# Exercise
Which lines of the entries contain the word "optical"? Please list them.

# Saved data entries
--

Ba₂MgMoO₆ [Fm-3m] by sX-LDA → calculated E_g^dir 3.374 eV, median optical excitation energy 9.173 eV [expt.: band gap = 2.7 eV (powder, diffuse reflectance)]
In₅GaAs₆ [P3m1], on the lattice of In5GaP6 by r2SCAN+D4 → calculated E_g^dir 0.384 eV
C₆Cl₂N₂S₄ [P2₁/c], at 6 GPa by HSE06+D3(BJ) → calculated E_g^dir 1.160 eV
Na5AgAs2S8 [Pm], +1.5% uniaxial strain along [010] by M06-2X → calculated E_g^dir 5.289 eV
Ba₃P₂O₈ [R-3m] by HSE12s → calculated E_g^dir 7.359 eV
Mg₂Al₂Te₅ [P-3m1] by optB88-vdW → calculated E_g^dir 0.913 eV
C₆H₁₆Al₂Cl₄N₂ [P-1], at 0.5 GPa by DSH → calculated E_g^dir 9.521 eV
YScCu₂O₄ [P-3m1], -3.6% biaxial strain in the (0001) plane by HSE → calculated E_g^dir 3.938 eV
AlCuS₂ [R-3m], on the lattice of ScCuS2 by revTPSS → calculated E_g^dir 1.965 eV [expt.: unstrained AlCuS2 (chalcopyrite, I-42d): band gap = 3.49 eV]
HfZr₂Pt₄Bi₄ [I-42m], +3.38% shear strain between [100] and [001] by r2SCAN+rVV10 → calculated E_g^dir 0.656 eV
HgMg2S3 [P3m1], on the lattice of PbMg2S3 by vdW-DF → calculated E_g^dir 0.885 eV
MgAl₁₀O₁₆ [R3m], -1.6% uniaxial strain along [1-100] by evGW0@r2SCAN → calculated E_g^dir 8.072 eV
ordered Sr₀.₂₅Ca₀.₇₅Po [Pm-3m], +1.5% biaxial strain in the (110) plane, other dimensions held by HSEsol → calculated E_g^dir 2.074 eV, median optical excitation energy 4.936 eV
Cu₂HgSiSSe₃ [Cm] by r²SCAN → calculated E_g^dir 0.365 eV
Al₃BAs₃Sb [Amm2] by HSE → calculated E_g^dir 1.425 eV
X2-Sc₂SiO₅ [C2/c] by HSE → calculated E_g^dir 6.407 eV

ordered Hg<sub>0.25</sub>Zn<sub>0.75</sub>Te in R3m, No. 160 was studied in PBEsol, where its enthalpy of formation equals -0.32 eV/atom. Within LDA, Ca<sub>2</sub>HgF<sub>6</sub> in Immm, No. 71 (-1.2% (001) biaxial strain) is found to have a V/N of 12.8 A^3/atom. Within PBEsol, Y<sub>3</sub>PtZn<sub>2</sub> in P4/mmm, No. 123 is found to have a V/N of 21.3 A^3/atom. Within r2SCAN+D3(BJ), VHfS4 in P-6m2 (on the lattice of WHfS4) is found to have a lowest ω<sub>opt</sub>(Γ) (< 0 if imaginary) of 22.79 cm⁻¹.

--

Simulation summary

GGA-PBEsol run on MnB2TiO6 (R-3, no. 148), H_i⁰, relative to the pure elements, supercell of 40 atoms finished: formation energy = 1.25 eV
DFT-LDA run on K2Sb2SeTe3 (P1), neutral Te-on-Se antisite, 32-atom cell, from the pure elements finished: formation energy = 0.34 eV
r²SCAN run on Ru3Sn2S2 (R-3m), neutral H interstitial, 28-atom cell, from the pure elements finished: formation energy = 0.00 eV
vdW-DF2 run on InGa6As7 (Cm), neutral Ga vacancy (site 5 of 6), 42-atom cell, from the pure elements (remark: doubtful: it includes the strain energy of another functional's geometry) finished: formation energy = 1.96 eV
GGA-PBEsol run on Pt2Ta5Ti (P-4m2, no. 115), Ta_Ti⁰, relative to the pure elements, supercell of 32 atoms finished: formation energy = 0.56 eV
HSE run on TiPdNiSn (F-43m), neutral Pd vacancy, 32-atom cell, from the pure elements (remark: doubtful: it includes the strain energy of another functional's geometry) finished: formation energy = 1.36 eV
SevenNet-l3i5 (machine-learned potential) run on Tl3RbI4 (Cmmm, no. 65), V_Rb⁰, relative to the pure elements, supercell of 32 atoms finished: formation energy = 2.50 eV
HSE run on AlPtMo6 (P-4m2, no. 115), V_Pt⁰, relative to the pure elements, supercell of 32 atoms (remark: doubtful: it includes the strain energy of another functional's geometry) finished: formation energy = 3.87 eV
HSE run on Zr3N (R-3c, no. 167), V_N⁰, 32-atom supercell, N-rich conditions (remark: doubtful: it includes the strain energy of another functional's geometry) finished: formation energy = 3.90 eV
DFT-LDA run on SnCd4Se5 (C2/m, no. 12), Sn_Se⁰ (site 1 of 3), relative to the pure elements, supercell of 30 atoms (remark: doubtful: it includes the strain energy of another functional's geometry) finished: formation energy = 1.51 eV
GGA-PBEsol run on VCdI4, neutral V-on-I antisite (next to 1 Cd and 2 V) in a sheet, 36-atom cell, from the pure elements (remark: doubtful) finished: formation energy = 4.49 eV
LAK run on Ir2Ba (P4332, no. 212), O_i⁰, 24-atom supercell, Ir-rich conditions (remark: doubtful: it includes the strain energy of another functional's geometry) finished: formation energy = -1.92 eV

--

# Solution
Ba₂MgMoO₆ [Fm-3m] by sX-LDA → calculated E_g^dir 3.374 eV, median optical excitation energy 9.173 eV [expt.: band gap = 2.7 eV (powder, diffuse reflectance)]
ordered Sr₀.₂₅Ca₀.₇₅Po [Pm-3m], +1.5% biaxial strain in the (110) plane, other dimensions held by HSEsol → calculated E_g^dir 2.074 eV, median optical excitation energy 4.936 eV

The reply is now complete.